I'm surprised by your risk tolerance. If I had any cloud service at this level in my stack go down for three days, I'd start shopping for an alternative. This exceeds the level of acceptability for me for even non-HA requirements. After all, if I can't trust them for this, why would I ever consider giving them my HA business? Just based on napkin math for us, this could've been a potential loss of nearly half a million dollars. Up until this point, I've looked at Fly.io's approach to PR and their business as unconventional but endearing. Now I'm beginning to look at them as unserious. I'm sorry if that sounds harsh. It's the cold truth.
I think you're not exposed enough to the reality of hardware. There was no need for the host to come back online at all. I think it was a mistake of Fly.io to even attempt to do it. Just say tell the customer the host was lost and offer them a new one (with a freshly zeroed volume attached). You rent a machine, it breaks, you get a new one.
If they're sad that they lost their data, it's their fault for running on a single host with no backup. By actually performing an (apparently) difficult recovery, they reinforced their customers erroneous expectation that they are somehow responsible for the integrity of the data on any single host.
They're not responsible for extreme data recovery, but (almost?) all of the customer data volumes on that server were completely intact. They damn well should be responsible for getting that data back to their customers, whether or not they get the server going again.
If you run off a single drive, and the drive dies, any resulting data loss is your fault. But not if something else dies.
Directly attached storage in AWS is a special niche that disappears when you so much as hibernate. And even then they talk about how disk failure loses the data but power failure won't.
This is much closer to EBS breaking. It happens sometimes, but if the data is easily accessible then it shouldn't get tossed.
In hindsight I wish I could edit because my above comment was pretty trigger happy and focused overly focused on the amount of downtime. It was colored by some existing preconceptions I had about Fly, and I'm honestly surprised it continues to be upvoted. When I made this comment I hadn't yet learned some of the bits you mentioned here at the end from another thread. Anyway, I tend to agree overall. I actually suggested Fly even reconsider offering this configuration given that they refer to it as a "single-node cluster", which is an oxymoron.
I would think so, it's honestly strange to think about. The idea of having the node come back after it broke is a bit ridiculous to me.
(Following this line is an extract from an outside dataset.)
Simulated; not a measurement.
{"formula": "TaZnGa2", "space_group": "P4/mmm", "property": "relaxed structure and formation energy", "method": {"name": "r²SCAN", "program": "dft", "known_error": "On alloys and other crystals with few anions or none in our tests, it missed measured formation enthalpies by 0.05 eV per atom and volumes by 1.5% on average. Its competing phases and elements may have used any of our builds. Put on one zero, their energies agreed within 0.13 meV per atom in nine of ten, but about one magnetic run in fifty ended in another state."}, "notes": ["A learned potential took the relaxation's first steps, and DFT finished it. No distortion of lower symmetry was looked for, except any that an order of spins or orbitals brings, so the crystal may be unstable against one.", "The values with spin–orbit coupling rest on a further run, with no atom moved. All the others leave it out.", "The hull is built from a list of measured and predicted phases of these elements, in the same method. Most of those were relaxed by a learned potential and then loosely by DFT, which in a few left the potential's cell as it was.", "In our tests the cohesive energies of 22 transition metals missed by 0.4 eV per atom on average, and a compound carries its elements' errors in proportion.", "The states at the Fermi level are averaged over about 0.1 eV.", "The formation energy is relative to bcc Ta, hcp Zn and α-Ga.", "Our list of phases has no other structure of this formula, so none was compared."], "structure": {"cell": {"a": 3.981, "c": 3.859}, "sites": [["Ta", "1a", 0, 0, 0], ["Zn", "1c", 0.5, 0.5, 0], ["Ga", "2e", 0, 0.5, 0.5]], "relaxed_in": "r²SCAN", "before_relaxation": {"source": "a calculated one from the Alexandria database", "space_group": "P4/mmm", "cell": {"a": 4.034, "c": 3.884}, "sites": [["Ta", "1a", 0, 0, 0], ["Zn", "1c", 0.5, 0.5, 0], ["Ga", "2e", 0, 0.5, 0.5]]}}, "values": {"formation_energy_eV_per_atom": -0.093, "energy_above_hull_meV_per_atom": 116, "cohesive_energy_eV_per_atom": 3.87, "band_gap_eV": 0.0, "states_at_fermi_level_per_eV_per_atom": 0.42, "unenhanced_sommerfeld_coefficient_mJ_per_K2_per_mol_of_atoms": 0.99, "density_g_per_cm3": 10.48, "volume_Å3_per_atom": 15.28, "magnetic_order": "none", "formation_energy_with_spin_orbit_eV_per_atom": -0.089, "band_gap_with_spin_orbit_eV": 0.0, "states_at_fermi_level_with_spin_orbit_per_eV_per_atom": 0.43, "dimensions_of_bonding": 3, "is_polar": false, "nearest_neighbours_Å": {"Ta–Ga": 2.77, "Zn–Ga": 2.77}, "neighbours": {"Ta": "8 Ga at 2.77 Å and 4 Zn at 2.81 Å [cuboctahedron]", "Zn": "8 Ga at 2.77 Å and 4 Ta at 2.81 Å [cuboctahedron]", "Ga": "4 Ta at 2.77 Å, 4 Zn at 2.77 Å and 4 Ga at 2.81 Å [cuboctahedron]"}, "shortest_distances_of_other_pairs_Å": {"Ta–Ta": 3.86, "Zn–Zn": 3.86}, "lowest_mixture_of_other_formulas": [{"formula": "Ta5Ga13", "space_group": "Cmmm", "share_of_atoms": 0.346, "formation_energy_eV_per_atom": -0.232, "structure_is_by_analogy": true}, {"formula": "TaZn3Ga3", "space_group": "R-3m", "share_of_atoms": 0.337, "formation_energy_eV_per_atom": -0.15, "structure_is_by_analogy": true}, {"formula": "TaZnGa", "space_group": "P4_122", "share_of_atoms": 0.317, "formation_energy_eV_per_atom": -0.246, "structure_is_from": "our own calculations"}], "energy_above_that_mixture_meV_per_atom": 116}, "notes_on_the_results": {"notes": ["No lower state came from starting with parallel or opposed spins."]}, "run_times": {"relaxation_and_ground_state": ["The learned potential PET-MAD, first guess at the structure, which DFT may not use (4 atoms): 11 s on 4 vCPUs (AMD EPYC).", "r²SCAN single point, 12 runs: from 6 s (4 atoms, 500 k-points, light settings) to 15 s (8 atoms, 320 k-points, spin-polarised, light settings) on 4 vCPUs (Intel Xeon), summing to 1.8 min.", "r²SCAN relaxation (4 atoms, 588 k-points, 5 steps): 11 s on 4 vCPUs (Intel Xeon).", "r²SCAN relaxation (4 atoms, 3,528 k-points, 5 steps): 10 s on 16 vCPUs (Intel Xeon).", "r²SCAN single point with band energies (4 atoms, 686 k-points, bands at 326 k-points): 16 s on 4 vCPUs (Intel Xeon).", "r²SCAN single point with density of states (4 atoms, 2,304 k-points): 21 s on 4 vCPUs (Intel Xeon).", "r²SCAN+SOC single point with density of states (4 atoms, 2,304 k-points): 16 s on 16 vCPUs (Intel Xeon).", "Together these used 18 vCPU-minutes."]}}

A node breaks, you delete it from your interface and provision a new one, the idea of even waiting 5 minutes for it to come up is strange. This whole conversation seems detached from how the cloud is supposed to and has operated in the past decade.
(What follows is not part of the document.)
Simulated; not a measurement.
{"formula": "Na3In(PO4)2", "space_group": "C2/m", "property": "band gap's change with temperature", "method": {"name": "the non-adiabatic theory of Allen, Heine and Cardona, with r²SCAN's electrons and harmonic phonons from displaced atoms in a supercell, and a learned potential's thermal expansion", "program": "VASP 6.6.1, with our DFT code for the Born charges, the electronic permittivity and the expansion's effect on the gap; UPET 0.3.1 for the learned potentials; phonopy 4.13.0 to test the phonons; and our own scripts for the force constants, the longest polar waves, Fröhlich's estimate and the expansion", "known_error": "In our tests on tetrahedral group IV, III–V and II–VI semiconductors, 12 slopes near 300 K were typically 12% off measurement, mostly too gentle, and 15 zero-point shifts 40% off (most against the values in Miglio et al., arXiv:2011.12765), mostly too large in size, but other crystals may err far more: in LiH the method missed nearly all of the gap's measured fall from 0 to 300 K."}, "notes": ["Each shift, and each change of the cell, is from the static crystal, whose atoms are at rest. A band edge's shift is positive upward in energy. The edges' wave vectors are the ground state's, and a real or warm crystal may order its valleys otherwise. Excitons, spin–orbit coupling and the phonons' anharmonicity are left out.", "The thermal expansion is by the quasi-harmonic approximation to first order, in the learned potential PET-OMAD, on a structure that the potential relaxed and DFT didn't. Its strains are put on the cell that is given, and DFT gives their effect on the gap.", "Such potentials' expansions are typically 10 to 20% off measurement, and sometimes far more, and they often err on which axis expands more.", "The phonons were calculated in one supercell, of 56 atoms and with one wave vector for its electrons, and interpolated to a mesh of 16×16×10, with a correction for longer polar waves.", "A broadening of the levels by 20 meV leaves the polar phonons' part of the slope unsure by about 20%, and usually too steep.", "Fröhlich's binding, αħω, is what the field of the polar phonons alone would give a carrier at its band edge, and is only for comparison. Its mass is the square of the mean of √m over directions and over the edge's bands, a polar phonon's energy from the edge.", "A band edge's k is in the reciprocal vectors of the cell that is given.", "The gap at 300 K is the ground state's gap plus the shift, so it has that gap's error.", "The remaining notes are on the crystal's structure and ground state.", "The gap in r²SCAN is typically 20 to 30% too narrow, by our tests."], "caution": "Some of these results are doubtful; see the notes after them.", "values": {"slope_at_300_K_meV_per_K": -1.45, "zero_point_shift_meV": -686, "shift_at_300_K_meV": -951, "change_from_0_to_300_K_meV": -265, "band_gap_at_300_K_in_r²SCAN_eV": 3.29, "by_vibrations_at_a_fixed_lattice": {"slope_at_300_K_meV_per_K": -1.24, "zero_point_shift_meV": -632, "shift_at_300_K_meV": -858}, "by_thermal_expansion": {"slope_at_300_K_meV_per_K": -0.21, "zero_point_shift_meV": -53, "shift_at_300_K_meV": -93}, "valence_edge_at_a_fixed_lattice": {"at": "the zone-boundary point k = (1, 0, 0)", "slope_at_300_K_meV_per_K": 0.64, "zero_point_shift_meV": 378, "shift_at_300_K_meV": 494}, "conduction_edge_at_a_fixed_lattice": {"at": "Γ", "slope_at_300_K_meV_per_K": -0.59, "zero_point_shift_meV": -254, "shift_at_300_K_meV": -363}, "frohlich_coupling": {"hole": 7.7, "electron": 3.7}, "frohlich_binding_meV": {"hole": 357, "electron": 173}, "frohlich_mass_m_e": {"hole": 2.3, "electron": 0.54}, "mean_electronic_permittivity": 2.6, "mean_static_permittivity": 11.2, "mean_polar_phonon_meV": 46, "mean_phonon_meV": 53, "rms_displacement_along_one_axis_pm": {"O": {"0 K": 6.0, "300 K": 9.9}, "Na": {"0 K": 6.8, "300 K": 12.5}, "P": {"0 K": 4.0, "300 K": 6.9}, "In": {"0 K": 3.4, "300 K": 7.1}}, "volume_change_in_a_learned_potential_percent": {"0 K": 1.15, "300 K": 2.12}, "axes_change_at_300_K_in_a_learned_potential_percent": {"a": 0.63, "b": 0.43, "c": 1.05}}, "structure": {"cell": {"a": 8.635, "b": 5.466, "c": 7.023, "beta": 90.14}, "sites": [["Na", "2a", 0, 0, 0], ["Na", "4i", 0.3104, 0, 0.7854], ["In", "2c", 0, 0, 0.5], ["P", "4i", 0.3469, 0, 0.2775], ["O", "4i", 0.2454, 0, 0.4571], ["O", "4i", 0.2493, 0, 0.099], ["O", "8j", 0.0452, 0.2701, 0.7213]], "relaxed_in": "r²SCAN", "starting_structure": "a calculated one from the Materials Project"}, "ground_state": {"method": "r²SCAN", "program": "our DFT code", "energy_above_hull_meV_per_atom": 0, "band_gap_eV": 4.24, "magnetic_order": "none"}, "notes_on_the_results": {"notes": ["A second learned potential, PET-MAD, gives its own expansion, likewise of a structure that it relaxed, which moves the gap by −54 meV at 0 K and −91 meV at 300 K, with a slope of −0.207 meV/K.", "Halving that mesh moves the shifts at 0 and 300 K by 40 and 16 meV, and the slope by 0.11 meV/K.", "A hole couples so strongly that it may well trap itself, which this theory leaves out.", "In VASP's runs for the vibrations, the gap between the wave vectors of the ground state's edges is 4.23 eV before any shift."]}, "run_times": {"this_property": ["Our DFT code, r²SCAN single point, 8 runs (14 atoms): from 10 s (64 k-points) to 17 s (240 k-points) on 4 vCPUs (AMD EPYC), summing to 2.0 min.", "Our DFT code, r²SCAN DFPT permittivity and Born charges with their ground state (14 atoms, 64 k-points, further k-points of its own for the field's response): 13 s on 16 vCPUs (AMD EPYC).", "The learned potential PET-OMAD, relaxation, and quasi-harmonic phonons in supercells (14-atom unit cell): 3.5 min on 4 vCPUs (AMD EPYC).", "Our DFT code, r²SCAN single point with band energies, 9 runs (14 atoms, 64 k-points): from 9 s (bands at 16 k-points) to 13 s (bands at 53 k-points) on 4 vCPUs (AMD EPYC), summing to 1.7 min.", "The learned potential PET-MAD, relaxation, and quasi-harmonic phonons in supercells (14-atom unit cell): 3.5 min on 4 vCPUs (AMD EPYC)."]}}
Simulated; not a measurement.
{"formula": "SbTe", "space_group": "P-3m1", "property": "barrier to an atom's migration", "of": {"atom": "Sb", "mechanism": "vacancy", "path": "the easiest"}, "method": {"name": "r²SCAN+rVV10 in a supercell, on paths from nudged elastic bands in the learned potential PET-OMat", "program": "The DFT code, with UPET 0.3.1 and ASE 3.30 for the paths", "known_error": ""}, "notes": ["The barrier is the least energy, above the lowest form of one isolated vacancy, at which the hops that were found join into an endless path. The energy to make the vacancy, its binding to other defects, and zero-point motion are left out.", "The potential's own figures come from structures that the learned potential PET-OMat relaxed and DFT didn't. The potential was trained on PBE.", "Within one search, any second potential only recalculates the energies, with no atom moved, and its figures aren't given here.", "An element's sites are numbered in the order in which the structure lists them.", "The search follows a limited number of forms and hops, and can miss a lower path.", "Fixed settings of the search for hops, unless a run says otherwise: BFGS relaxes the defect's forms to 0.015 eV/Å or for 150 steps, whichever comes first. Each hop is first relaxed halfway along, in up to 5 of the roomiest ways past the atoms in between. Only hops that may bear on a barrier, and a few more, get a band, by one of those ways. Another way gets one only if its middle lies below that band's top, so a lower way can be missed. A band starts with 5 to 9 images between its ends, and has springs of 1 eV/Å² and the improved tangent. FIRE moves it to 0.3 eV/Å or for 25 steps, and then, with its top image climbing and looser limits for the others, to 0.04 eV/Å or for 80 steps. A band that passes a resting place is split there. A top image that hasn't settled is then moved on its own, by BFGS. A hop is given up if its ends relax to other places, if over 0.12 eV/Å is left on its top image, or if an atom jumps over 2.2 Å between images. In a larger cell BFGS relaxes each form and saddle to 0.01 eV/Å or for 110 steps, with a saddle kept from moving along its unstable mode, or along its band if none is found. It counts as lost there if its fastest atom's distance to one of its 4 nearest neighbours changes by over 0.3 Å. Any band still running 120 minutes into the search is stopped, and so is any relaxation at 180 minutes.", "Fixed settings of the denser bands in PET-OMat: up to 12 hops that still have no saddle, and may decide the easiest path or the barrier that was asked for, get such bands from two starts, and keep the lower. Those have 7 to 35 images between their ends, whatever number the run has set, and springs of 5 eV/Å². FIRE moves them whole for up to 250 steps, and only then do their top images climb, by BFGS. They are given up 220 minutes into the search, and in this potential the search's other two limits on time are 180 minutes longer than usual.", "Fixed settings of DFT's correction of a hop: it takes up to 10 quasi-Newton steps, which start from the potential's force constants and move no atom over 0.2 Å. They end once the next is predicted to change the energy by under 0.02 eV, or 0.06 after the last that is allowed, and that change is added. A saddle whose first forces reach 0.15 eV/Å (rms) is also tested by a step off it, if any step is left.", "The values leave out spin–orbit coupling."], "caution": "The crystal's structure or ground state is in some doubt; see the notes after the results.", "structure": {"cell": {"a": 4.296, "c": 24.32}, "sites": [["Sb", "2c", 0, 0, 0.1301], ["Sb", "2d", "1/3", "2/3", 0.2919], ["Sb", "2d", "1/3", "2/3", 0.5315], ["Te", "2c", 0, 0, 0.3619], ["Te", "2d", "1/3", "2/3", 0.0607], ["Te", "2d", "1/3", "2/3", 0.7888]], "relaxed_in": "r²SCAN+rVV10", "starting_structure": "a calculated one from the Materials Project"}, "values": {"barrier_eV": 1.69, "path_crosses_the_crystal": "in the ab plane", "hops_calculated_in_DFT": [{"between": "Sb3 and Sb3", "length_Å": 2.92, "saddle_above_the_lowest_form_eV": 1.69}], "energy_above_the_lowest_form_eV": {"Sb2": 0.0, "Sb1": 0.17, "Sb3": 1.32}, "neighbours_of_the_moving_atom": {"at_the_limiting_saddle": "4 Te at 3.90 to 3.97 Å and 4 Sb at 3.13 to 3.25 Å", "nearest_other_atom_there": "Sb at 4.51 Å", "nearest_Te_there_had_they_not_moved": "3.95 to 4.02 Å", "nearest_Te_when_it_is_on_its_lattice_site": "3 at 3.59 Å"}, "by_the_learned_potential_alone": {"barrier_without_size_correction_eV": 1.03, "energies_along_the_limiting_hop_without_size_correction_eV": [0.79, 0.83, 0.95, 1.03, 0.94, 0.83, 0.8], "limiting_hop_bows_by_Å": 0.0}}, "ground_state": {"method": "r²SCAN+rVV10", "program": "dft", "energy_above_hull_meV_per_atom": 2, "magnetic_order": "none"}, "notes_on_the_results": {"notes": ["The supercell has 108 atoms and repeats every 12.9 Å, with the crystal's lattice held. The vacancy is neutral, since the crystal comes out as a metal. If the real one has a gap, its vacancy may be charged, and have another barrier. PET-MAD was tried first, but didn't reach the saddle of a hop that might decide the barrier.", "As the potential relaxes it in this supercell, without DFT, the vacancy is lowest at Sb2. It is 0.15 eV higher at Sb1 and 0.79 eV higher at Sb3.", "The search found no way from Sb2 onto the endless path that is as low as the path itself, whose forms lie about 1.3 eV or more above that one. That difference is part of the barrier, which therefore suits vacancies that have had time to settle among their forms. One that is already on the path moves more easily.", "The barrier isn't corrected for the strain between the defect and its periodic copies, which is often worth 0.1 eV. The potential's correction, from a cell of 324 atoms (22.3 Å), wasn't applied, since the potential misses r²SCAN+rVV10's energy for a form or saddle here by over 0.2 eV. With the larger cell's energies, the potential's own barrier would go from 1.03 to 1.23 eV. No elastic band was run there, and its forms and saddles were only relaxed again, so one of them may have turned into another.", "On the potential's vacancy and saddle, r²SCAN+rVV10 found forces of 0.06 eV/Å (rms). Relaxing them in r²SCAN+rVV10 moved atoms by up to 0.11 Å. That took 1 step for the vacancy and 1 step for the saddle.", "No barrier is given for all three directions, since Sb's sites don't join up in all three directions by hops of up to 6.3 Å, the longest that the search follows.", "The remaining notes are on the crystal's structure and ground state.", "Learned potentials relaxed some other structures of this formula and put them higher, and DFT didn't calculate them, so one may still be lower.", "The ground state's bands, in r²SCAN+rVV10, touch or overlap only slightly, and that functional can close a real gap."]}, "run_times": {"this_property": ["The learned potential PET-MAD, relaxations and nudged elastic bands for a vacancy's hops, then single points of the smaller cell in PET-OMat (107 atoms, minima and saddles relaxed again with 323 atoms): 64 s on 16 vCPUs (AMD EPYC).", "The learned potential PET-OMat, relaxations and nudged elastic bands for a vacancy's hops, then single points of the smaller cell in PET-MAD (107 atoms, at least 1 path, minima and saddles relaxed again with 323 atoms): 3.3 min on 16 vCPUs (AMD EPYC).", "The learned potential PET-OMat, finite-difference Hessian to precondition DFT's steps, 4 runs (107 atoms): 56 to 57 s each on 4 vCPUs (Intel Xeon), summing to 3.8 min.", "r²SCAN+rVV10 single point, 8 runs (107 atoms, 36 k-points): 3.4 to 7.4 min each on 16 vCPUs (AMD EPYC), summing to 34 min.", "Together these used 11 vCPU-hours."]}}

You're saying a single server failure is going to to cost your business half a million dollars?
This was a server with local NVMe storage. The simplest thing to do would have been to just get rid of it, but we have quite a few free users with data they care about running on single node Postgres (because it's cheaper). It seemed like a better idea to recover this thing.
No, it wouldn't, at least not given the contextual details of this situation because we wouldn't do that. Honestly there are parts of my above comment that hold but I admit in the moment that it was a bit impulsive of me because I hadn't yet learned all of the details necessary to make that judgment call. That number is right under slightly different circumstances if you're asking, but it sounds like you were trying to prove a point. If that's true, you succeeded. I learned a bit later that what they were calling a cluster was a single server and that's just... yeah.